Purchasing A Conservation Easement

This technique is utilized in many states and counties throughout the country. Generally a governmental or land trust entity purchases the development rights to open land or agricultural land in order to keep it in ranching or undeveloped. Development rights are sold on a voluntary basis. The value of those rights usually varies from 30% to 80% of the fair market value of the property. The landowner is able to obtain the equity or development value from the property, keep the land open or in productive agriculture, keep it in the family and pass it on to the next generation, and make needed capital investments with the proceeds. When development rights are purchased, the land is permanently restricted through a conservation easement. PDR programs are often funded by a variety of taxes including property, sales, real estate transfer and special purpose taxes as well as through general obligation bonds.

Fee Purchase
Cash purchase at the fair market value is generally the preferred option for most landowners selling property or conservation easements to public entities.
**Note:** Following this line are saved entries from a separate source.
Calculations on Ag2 Al1 F6 Li1 [#225] with r²SCAN, of the electrons alone, at long wavelengths yield a refractive index (RI) of 1.618 and a n<sub>max</sub> − n<sub>min</sub> of 0.000.
With r²SCAN, of the electrons alone, at long wavelengths, we obtain for Be2 F3 O3 V1 [#24] a refractive index (RI) of 1.540 and a n<sub>max</sub> − n<sub>min</sub> of 0.079.
Calculations on brannerite-type ZnV<sub>2</sub>O<sub>6</sub> [#12] with r²SCAN, of the electrons alone, at long wavelengths yield a refractive index (RI) of 2.304 and a n<sub>max</sub> − n<sub>min</sub> of 0.269.
With r²SCAN, of the electrons alone, at long wavelengths, we obtain for Cs3 O8 Sc1 V2 [#164] a refractive index (RI) of 1.865 and a n<sub>max</sub> − n<sub>min</sub> of 0.075.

r2SCAN+rVV10 run on O adatom on free-standing monolayer GaS (remark: the same atoms are lower as another defect; such values missed their lab check) finished: (0/-1) charge transition level above the VBM = 3.04 eV, (0/-1) charge transition level below the CBM = -0.23 eV, absolute (0/-1) transition level (vacuum level = 0) = -3.46 eV, (-1/-2) charge transition level above the VBM = 3.45 eV, (-1/-2) charge transition level below the CBM = -0.64 eV, absolute (-1/-2) transition level (vacuum level = 0) = -3.05 eV
r2SCAN on HSE06 geometries run on beta-gallium oxide (space group C2/m, monoclinic), W dopant on a Ga site, charge +2, spin 1/2, on the Ga site with 6 O at a mean 2.00 Å, about Cs symmetry, nucleus: Ga with 4 O at 1.82 to 1.89 Å, 3.38 Å from the atom with the most spin, mean of 2 alike finished: e²qQ/h for ⁶⁹Ga = 24.4 MHz, Voronoi atomic spin population ρ = 0.008 electrons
First-principles data

| crystal | symmetry | case | functional | remark | result |
|---|---|---|---|---|---|
| tetragonal ordered NbW0.5Mo0.5 | P4/mmm | - | PBEsol | - | volume 16.4 Å³ per atom |
| monoclinic VSn3Se8 | P2/m | - | LDA | - | net magnetic moment 0.06 μB per atom |
| Sb4S2TeSeCl4 | Cm | - | TASK | - | mean electron effective mass 0.57 electron masses |
| tetragonal RhNi4 | I4/mmm | - | LDA | doubtful | magnetocrystalline anisotropy (positive for an easy axis) -0.005 meV/atom; magnetocrystalline anisotropy per volume (positive for an easy axis) -0.081 MJ/m³ |
| monoclinic ordered Cd0.4Hg0.6S0.4Se0.6 | Cm | - | PBEsol | - | volume 27.3 Å³ per atom |
| Cu9In4 | P-43m | at 5 GPa | OFR2 | - | computed band gap 0.00 eV |
| tetragonal AgCuBi | I4/mmm | uniaxial strain ε = -2.4% along [100] | PET-MAD-S 1.6 (machine-learned potential) | - | energy relative to the unstrained cell 2.039 meV/atom; uniaxial stress, positive in tension -1.331 GPa |
| orthorhombic PbGe2Si5 | Pmm2 | at 8 GPa | LDA | doubtful | refractive index at 589 nm 5.043; extinction coefficient at 589 nm 0.871 |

While in many instances obtaining cash payment yields the greatest return to the landowner, capital gains and other taxes may significantly reduce net return and make other types of transactions more attractive.

Bargain Sale
A bargain sale is a combination gift and sale of a property to a governmental or nonprofit entity. The landowner receives the benefit of both cash income and a charitable gift deduction for the difference between the fair market value and the bargain price.